Can You Trust This Real Estate Company’s 7.1% Yield?
Finally, a Safe High-Yield Stock
Dividend investors treat high-yield stocks like children treat cookies: they can’t get enough.
High-yield stocks generally represent low-quality businesses. Like sweet treats, the adult in all of us needs to avoid these temptations. But once in a while, you stumble upon an exception to the rule.
One such exception is Brookfield Property Partners LP (NASDAQ:BPY). The company serves as an investment vehicle for Canadian investment giant Brookfield Asset Management Inc (NYSE:BAM).
Over the past few years, this real estate company has assembled an impressive portfolio of office, industrial, and residential buildings. By refusing to focus on one property type, management can deploy capital wherever they see the best returns.
This strategy has paid off for unitholders. Since going public in 2014, Brookfield’s distribution has grown 33%. Today, the company’s units yield 7.1%.
But can you really trust such a high-yield stock? Smart investors will do their homework before reaching for such a large payout. So let’s dive into the business.

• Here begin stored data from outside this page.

Relaxed surfaces of LaThCo4B4 (F222)

Miller indices refer to the conventional cell with roughly a = 5.8 Å, b = 9.0 Å, c = 9.9 Å. A slab's termination, or an adsorbate's site, needn't be the most stable one. Unless it was free, the lattice is the bulk crystal's, which may come from another functional.

A (111) slab (12 B, 12 Co, 3 La and 3 Th atoms), relaxed in r2SCAN with the first 10 atoms held:
30
Lattice="5.2606 0 0 -1.5436 5.5688 0 0 0 27.5332" pbc="T T F"
Th 0.457 0.209 12.145
B 4.382 2.837 12.473
Co 3.087 1.323 12.676
B 1.753 5.106 13.553
Co 0.457 3.599 13.76
Co 3.087 3.633 13.776
B 1.792 2.119 13.979
Co 2.001 0.327 14.854
B -0.839 4.388 15.061
La 4.631 1.448 15.388
Th 2.837 2.348 8.013
B 1.368 4.75 8.291
Co 0.038 3.436 8.554
B 0.279 1.632 9.143
Co 4.241 0.089 9.341
Co 1.589 0.175 9.394
B 3.985 4.217 9.723
Co 4.184 2.382 10.545
B 2.909 0.894 10.683
La 1.549 3.526 11.107
Th 1.984 3.707 16.459
B 2.173 0.772 16.833
Co -0.62 4.822 16.981
B -0.42 3 17.818
Co 3.504 1.471 18.119
Co 0.853 1.551 18.162
B 4.802 0.019 18.347
Co 3.485 3.791 18.925
B 2.192 2.454 19.199
La 0.706 4.806 19.747

A (110) slab (20 B, 20 Co, 5 La and 5 Th atoms), relaxed in r2SCAN:
50
Lattice="5.2606 0 0 0 10.0546 0 0 0 26.8919" pbc="T T F"
B 0.236 2.577 8.098
B 2.881 9.973 8.09
La 1.757 4.892 8.394
Co 4.203 1.199 8.616
Co 1.576 1.313 8.627
Th 4.365 7.686 8.748
Co 4.201 3.706 8.816
Co 1.551 8.856 8.776
B 0.272 0.065 9.526
B 2.894 2.465 9.517
B 4.459 5.06 10.129
B 1.808 7.485 10.095
Co 0.528 6.245 10.989
Co 3.133 6.297 10.975
Th 0.489 2.547 11.064
Co 3.079 3.756 11.065
Co 0.457 8.809 11.062
La 3.106 10.053 11.091
B 1.827 5.053 11.887
B 4.453 7.51 11.851
B 3.295 2.529 12.61
B 0.652 10.046 12.618
Co 2.001 1.247 13.446
Co 4.631 1.287 13.446
Co 2.001 3.803 13.446
La 4.631 5.069 13.446
Th 2.001 7.515 13.446
Co 4.631 8.741 13.446
B 0.706 2.529 14.282
B 3.349 10.046 14.274
B 2.174 5.053 15.005
B 4.808 7.51 15.04
Th 3.512 2.547 15.828
Co 0.922 3.756 15.827
Co 3.544 8.809 15.83
La 0.895 10.053 15.801
Co 3.473 6.245 15.902
Co 0.868 6.297 15.917
B 4.803 5.06 16.763
B 2.193 7.485 16.797
B 3.729 0.065 17.366
B 1.107 2.465 17.375
Co 5.061 3.706 18.076
Th 4.897 7.686 18.144
Co 2.45 8.856 18.116
Co 5.059 1.199 18.276
Co 2.425 1.313 18.265
La 2.244 4.892 18.498
B 3.765 2.577 18.794
B 1.12 9.973 18.802

A (101) slab (20 B, 20 Co, 5 La and 5 Th atoms), relaxed in r2SCAN:
50
Lattice="5.7787 0 0 0 8.8438 0 0 0 26.8181" pbc="T T F"
Co 3.277 0.132 8.033
Co 0.376 2.077 8.082
La 4.24 4.324 8.234
B 1.513 0.616 8.543
B 4.386 1.587 8.582
B 1.244 3.66 8.626
Th 1.419 6.728 8.636
B 4.156 7.383 8.57
Co 2.617 2.3 9.112
Co 5.507 8.758 9.101
Co 1.853 4.453 10.309
Co 4.714 6.58 10.27
Th 0.078 2.228 10.931
B 2.968 2.906 10.939
B 0.061 5.071 10.888
B 2.963 5.989 10.934
B 0.065 8.139 10.935
La 2.991 0.037 10.968
Co 4.077 4.425 11.542
Co 1.169 6.619 11.551
Co 3.348 2.219 12.782
Co 0.449 8.833 12.776
B 4.453 0.669 13.409
B 1.563 1.531 13.409
B 4.453 3.765 13.409
La 1.563 4.413 13.409
Th 4.453 6.633 13.409
B 1.563 7.295 13.409
Co 5.557 2.219 14.036
Co 2.677 8.833 14.043
Co 4.829 4.425 15.276
Co 1.958 6.619 15.267
La 0.136 0.037 15.85
Th 3.048 2.228 15.887
B 0.158 2.906 15.879
B 3.066 5.071 15.93
B 0.164 5.989 15.884
B 3.061 8.139 15.883
Co 1.274 4.453 16.509
Co 4.191 6.58 16.548
Co 0.51 2.3 17.706
Co 3.398 8.758 17.717
B 4.519 1.587 18.236
B 1.882 3.66 18.192
Th 1.708 6.728 18.182
B 4.749 7.383 18.248
B 1.614 0.616 18.275
La 4.665 4.324 18.584
Co 2.75 2.077 18.736
Co 5.628 0.132 18.785

A (010) slab (12 B, 12 Co, 3 La and 3 Th atoms), relaxed in r2SCAN with the first 10 atoms held:
30
Lattice="5.6992 0 0 -2.8496 5.0273 0 0 0 28.034" pbc="T T F"
B 2.85 0 12.242
Co 1.425 1.242 12.912
Th -1.425 2.514 12.912
Co 1.425 3.786 12.912
B 0 0 13.583
B 1.425 2.514 14.454
La 2.85 0 15.123
Co 0 1.28 15.123
Co 2.85 3.748 15.123
B -1.425 2.514 15.792
B 0 0 7.995
Th 1.425 2.514 8.461
Co 4.271 1.122 8.564
Co -1.422 3.906 8.564
B 2.85 0 9.182
B -1.425 2.514 9.954
La 0 0 10.687
Co 2.817 1.29 10.722
Co 0.032 3.737 10.722
B 1.425 2.514 11.344
B 0 0 16.699
Co 4.308 1.219 17.301
Co -1.459 3.808 17.301
Th 1.425 2.514 17.376
B 2.85 0 18.049
B -1.425 2.514 18.813
Co 2.832 1.418 19.405
Co 0.017 3.609 19.405
La 0 0 19.817
B 1.425 2.514 20.037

Brookfield has one of the best executive teams in the business, to begin with. I have sometimes described this company as the “Berkshire Hathaway of Canada,” given the c-suite’s savvy deal-making skills. Beyond enriching themselves, this group has always demonstrated a proven commitment to shareholders.
That tradition doesn’t appear to be changing at Brookfield Property Partners. Since the partnership went public in 2014, management has boosted the distribution every single year. That short but impressive track record bodes well for the future.
Brookfield’s financials bode well for the future, too. The partnership’s balance sheet looks pristine, with plenty of liquidity and a manageable debt load.
Executives have borrowed $12.60 for every dollar generated in earnings before interest, taxes, depreciation, and amortization—about average for the industry.
That conservatism extends to the company’s income statement, too. Last year, Brookfield’s payout ratio came in at about 85%—slightly below the 90% maximum I look for in any dividend stock.
And those cash flows will likely keep growing, too. Acquisitions, rent hikes, and property redevelopments should allow Brookfield to grow its fund flows from operations (FFO) per share at a low-single-digit annual clip.
Most of that money, if history is any guide, will likely get passed onto unitholders.
(Source: “Brookfield Property Partners Investor Day,” Brookfield Property Partners LP, September 26, 2018.)
So what could go wrong here? The economy.
Brookfield has invested 83% of its capital into office and retail properties—in other words, economically-sensitive sectors that would suffer in a downturn.
Unitholders shouldn’t worry too much though. By keeping a conservative financial profile, Brookfield should be able to ride out any recession. For the meantime, the distributions will likely keep rolling in.
Like cookies, this seven percent yield looks tasty.